Try your experiments on something else. In soldering, for instance, solder pieces of brass together until you learn to make a joint.
Don't try your experiments on your model, or you will grow discouraged before you are half through.
A word more about soldering.
Do not touch the metal with the soldering-iron and then take it away. You might be able to solder in that way but the joint would not hold, but fall apart at the first pressure or slight blow.
Soldering on the best work should be used very seldom, and all the fastenings should be either done by riveting, screwing or brazing, and it is hardly necessary to remark that no part of a boiler should be soldered which comes in contact with the flame of the lamp or furnace.

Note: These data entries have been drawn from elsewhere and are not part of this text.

Estimates, from a fitted model

For each compound: ML-estimated band gap energy [eV]; ML-estimated melting point T_m [K]; ML-estimated highest zone-centre phonon frequency [wavenumbers]
Zn$_{0.75}$Mg$_{2.25}$SrTe$_{4}$: 2.2 1300 261
CuYbTbTe$_{3}$: 0.9 1400 168
NbCd2NO7: 3.7 1100 1431
K$_{8}$Cs$_{2}$As$_{2}$I$_{2}$O$_{15}$: 4.2 1000 790
La$_{7}$O$_{12}$: 5.3 2500 460
Al0.9Ga0.1N: 5.7 2500 793
CdTl$_{3}$Al$_{5}$Nd$_{4}$O$_{16}$: 4.0 1600 784
ScNaRb$_{2}$Br$_{6}$: 4.1 940 243
DyAsS$_{4}$: 2.4 1200 441
Zn$_{0.29}$Ni$_{0.71}$In$_{2}$Se$_{4}$: 1.2 1200 256
CsSnCl$_{0.97}$Br$_{2.03}$: 2.1 690 109
Ge$_{0.7}$Pb$_{0.3}$O$_{2}$: 2.7 1400 812
MgSrSiS$_{4}$: 4.1 1400 560
InGaZnSe$_{4}$ [I$\bar{4}$]: 2.2 1300 250
Hg$_{3}$Cd$_{2}$Tl$_{3}$Pr$_{3}$Se$_{11}$: 1.6 1100 207
Rb4CuHgSb2Cl13: 1.9 620 328
Ga2Os: 0.47 1700 286
K4Hg0.75P2Cd0.25: 1.4 930 359
AgTa2PSe10: 1.3 990 414
Fe$_{1.12}$Cr$_{0.88}$O$_{3}$: 1.7 1900 674
Al$_{2}$BaSiO$_{6}$: 6.7 1900 1072
ordered Ce$_{2}$Si$_{0.5}$Sn$_{1.5}$S$_{7}$: 2.1 1400 479
CuAgHf$_{2}$F$_{11}$: 3.9 980 712
AgZnPSe$_{4}$: 2.1 950 397
Sc$_{1.17}$B$_{0.83}$N$_{3}$: 3.4 1600 1925
CdLaKS$_{3}$: 3.2 1400 297
Cu1.8Ni0.2O: 2.4 1400 616
K10Zn0.16Hg3.84Ge4S17: 2.8 980 424
Na$_{2}$GeSb$_{2}$Se$_{6}$: 1.6 760 272
Cd$_{12}$Ge$_{17}$B$_{7.97}$Tl$_{0.03}$O$_{58}$ [P$\bar{4}$]: 4.3 1400 1101
Bi$_{3}$Ag$_{3}$V$_{4}$Se$_{3}$O$_{13}$: 1.5 1100 760
ZnTe$_{0.98}$S$_{0.02}$: 2.2 1500 224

Fm-3m TaN(100) on I41/a SrMoO4(001) by ML-r2SCAN+rVV10 with HSE06 band edges (remark: this method failed a lab check) -> electron barrier 0.49 eV
Zn2GeS4 in I-42m, (0 0 1) face, from the bulk band edges by ML-HSE -> ionization potential 6.58 eV
PbTi0.25Zr0.75O3–SrGe0.25Zr0.75O3 heterointerface grown on KTaO3(001) by an ML model of a dielectric-dependent hybrid+SOC (remark: this method failed a lab check) -> electron barrier from the first layer into the second 1.67 eV
Sc2TaN3 in P63/mmc by ML-r²SCAN -> plasma frequency 1.35 eV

amorphous tantalum-germanium-sulfur (65 at.% Ta, 25 at.% Ge and 10 at.% S); ML-r2SCAN+rVV10 (remark: a learned potential made the glass); modulus of elasticity 155 GPa
cubic WFe₂Ta₄ [Fd3̄m], single Fe ↔ Ta site swap, charge: 0; ML-r2SCAN; total energy change on exchanging the positions of two nearby atoms 0.8 eV
a-Sn₂₀Hf₇.₉In₆.₅O₆₅.₆; ML-r2SCAN (remark: a learned potential made the glass); low-frequency dielectric constant 16
GaN(0001̄) with a Pt₃Pb overlayer; ML-r2SCAN with HSE06 band edges (remark: this method failed a lab check); n-type Schottky barrier height 1.8 eV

Brazing had better not be attempted by any boy who has not been practically taught the art, unless it be on small joints.
To braze the seams of a model boiler would require a forge fire, or a very powerful gas blast—too expensive for the amateur. Small things such as a broken slide valve, rod, etc., can be brazed by using a gas blowpipe.
This will cost but little to make, and as it will be useful, we explain. See Fig. 1.
To make a blowpipe such as is pictured in Fig. 1, first get a small piece of brass tube, A, of about half an inch diameter, and 5 inches long. Drill a hole at 2 inches from one end, and insert a piece of gas pipe, B, soldering it in place.
Now take a glass tube a quarter of an inch in diameter and 7 inches long, hold one end in a gas flame, and when red-hot draw it out to a fine point, then file round and break off the tip, leaving a small hole.
Now take a sound cork and squeeze it into the tube A as at C, drill a quarter inch hole through its center, insert the glass tube D, and the blow pipe is finished.
To use it you connect the pipe B with a gas bracket by means of a rubber tube, and attach the glass tube D to a pair of bellows by means of another piece of rubber tubing. The bellows should have an air-bag attached. Otherwise you will have a jerky, uncertain flame.
When you want to braze any article, bind the parts together with some very fine brass wire and cover with a little powdered borax and water; then lay the article on a piece of charcoal, and if it is necessary to preserve the temper of the steel you are about brazing, cut a potato in half and push each end of the steel rod into the halves, which will keep the temperature from getting too high.
Then turn on the gas and start your blow pipe, at the same time working the bellows with your foot, and by either pushing in the glass tube D, or drawing it slightly out, you can regulate the shape of the flame as required.